Kyoto has gotten a huge amount of bad press these days because of the huge crowds that are now guaranteed at all of the "must see" places (making them "must avoid no matter what" places as far as I'm concerned), but in my own personal experience, there are dozens of places in and around Kyoto that are not at all crowded, but are as good as, or better than, the "must see" places in some of the less famous cities. My recommendation would be to spend more time in Kyoto as a home base, and go to some of these sublime but less crowded sites (skip the "must see" places altogether, is my strong suggestion). Examples might be Mimurotoji and Manpukuji in Uji (both of which I personally find much more enjoyable than the "must-see" Byodoin there), various temples in Ohara (including but not limited to Sanzenin), and Yoshiminedera (I hate to even mention this one because I think it is an absolute gem, and it would be a pity if it got "discovered" and a lot of people started going there). These are just a few examples; if you do a little research you can find a LOT more, some of them being closer to central Kyoto (but you said you don't mind a little travel, and most of these places are heavy on the "nature" aspects; Kurama is another one if you want a nice hike). The point is, why flit around to a bunch of far-flung places if you can comfortably base yourself in a dynamic, multi-faceted (and quintessentially "Japanese") city with loads of great lodging and dining options and make leisurely day trips? Note that the places I mentioned are ones that Japanese people are likely to go to (moreso than the "Top Ten" places, which they have probably already been to and won't want to visit anyway because they don't like huge throngs of foreign tourists), so they will have a bit more of a sense of "real Japan" than the places with endless busloads of visitors. Also, all of them have wonderful outdoor settings and/or fine gardens, along with oodles of history.

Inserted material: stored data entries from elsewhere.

Neural-network predictions (not simulated directly).

According to ML-DFT (r2SCAN), In₂SeS (R3m) has a mean linear thermal expansion at 300 K of 10.3 ppm/K.
According to ML-r²SCAN, quasi-harmonic to first order, Zn₁₉B₂N₉ (P6₃mc) has a mean linear thermal expansion at 300 K by r2SCAN of 12.2 10⁻⁶/K.
At the ML-r²SCAN, quasi-harmonic to first order level, HfZrO (I4₁md) shows a mean linear thermal expansion at 300 K by r2SCAN of 6.3 10⁻⁶/K.
At the ML-r²SCAN, quasi-harmonic to first order level, SrTbScSe₄ (Pnma) shows a mean linear thermal expansion at 300 K by r2SCAN of 12.8 10⁻⁶/K.
According to ML-r²SCAN, quasi-harmonic to first order, Hf₂Pt (I4/mcm) has a mean linear thermal expansion at 300 K by r2SCAN of 8.5 10⁻⁶/K.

Gunma is a good idea. Or possibly Nagano prefecture (Togakushi is indeed well worth visiting!), which also has hot springs and some very good scenery. (The Koumi line provides an outstanding segment for a recreational train ride, and you can't get any more "middle of nowhere" than that.) I would skip Kanazawa simply because aside from Kenrokuen I don't think it has much that would be particularly unique, for a first-time visitor. (It is a very nice city, but you have limited time.) If you want to see a fabulous landscape garden, make a day trip from Kyoto to Ritsurin Koen in Takamatsu, which will also give you a very enjoyable train ride. It will likely be much less crowded than Kenrokuen.

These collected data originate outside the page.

Estimates, from a fitted model

For each compound: ML-estimated formation enthalpy [eV/atom]; ML-estimated volume per atom [Å³]
Co₂SiO₅ | -1.96, 10.3
La₃Au | -0.46, 32
Cr₀.₉₄Mn₀.₀₆P | -0.62, 12.7
LiH₂NSe₃ | -0.30, 18.2
Sn₂Ni | -0.24, 19.4
W₄F | -0.28, 14.7
Eu₅Ge₃ | -0.81, 30
Na₂TiCl₆ | -1.93, 25
AlBV | -0.52, 11.0
Cd₀.₇₅Hg₀.₂₅Cl₂ | -1.19, 26
PtH (Fm-3m) | 0.09, 8.8
I₃Pb | -0.48, 42
Cs₂SiH₆ | -0.24, 18.3
SrTl₂S₂ | -1.17, 29
Co₃Si₂ | -0.44, 11.4
Sr₄Nb | 0.12, 47
KCs₂PrCl₆ | -2.48, 36
CsEu2CuBr2Cl5 | -2.17, 29
LaSi₁.₁Ni₃.₉ | -0.54, 14.7
YBa | -0.01, 46
SrAs₆ | -0.34, 26
DyTa₂BiO₈ | -2.90, 13.2
PtSiCo₂ | -0.41, 12.0
Al₀.₁Ga₀.₉CoO₂.₉₆₈ | -1.83, 9.2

Miyajima and Hakone are two of the worst places you can go if you want to avoid crowds, although you didn't specifically mention that as a priority. But I think you can find equally nice places if you want to experience the "real" Japan. For views of Mt. Fuji, how about Minobu-san (a gem, in my book), Shimizu, or the Miura Peninsula? All of these are easy day trips from Tokyo and much more "real Japan" than the places where tourists outnumber locals by a ratio of at least 10 to 1. But you need a bit of a spirit of adventure and a willingness to do your homework to visit such places.
Finally, especially if you have a rail pass, Tohoku offers numerous possibilities for splendid day trips out of Tokyo (maintaining the efficiency and comfort of a stable home base without changing hotels), or you can possibly spend a night or two there. This could be an alternative to Gunma if you want a nice hot spring.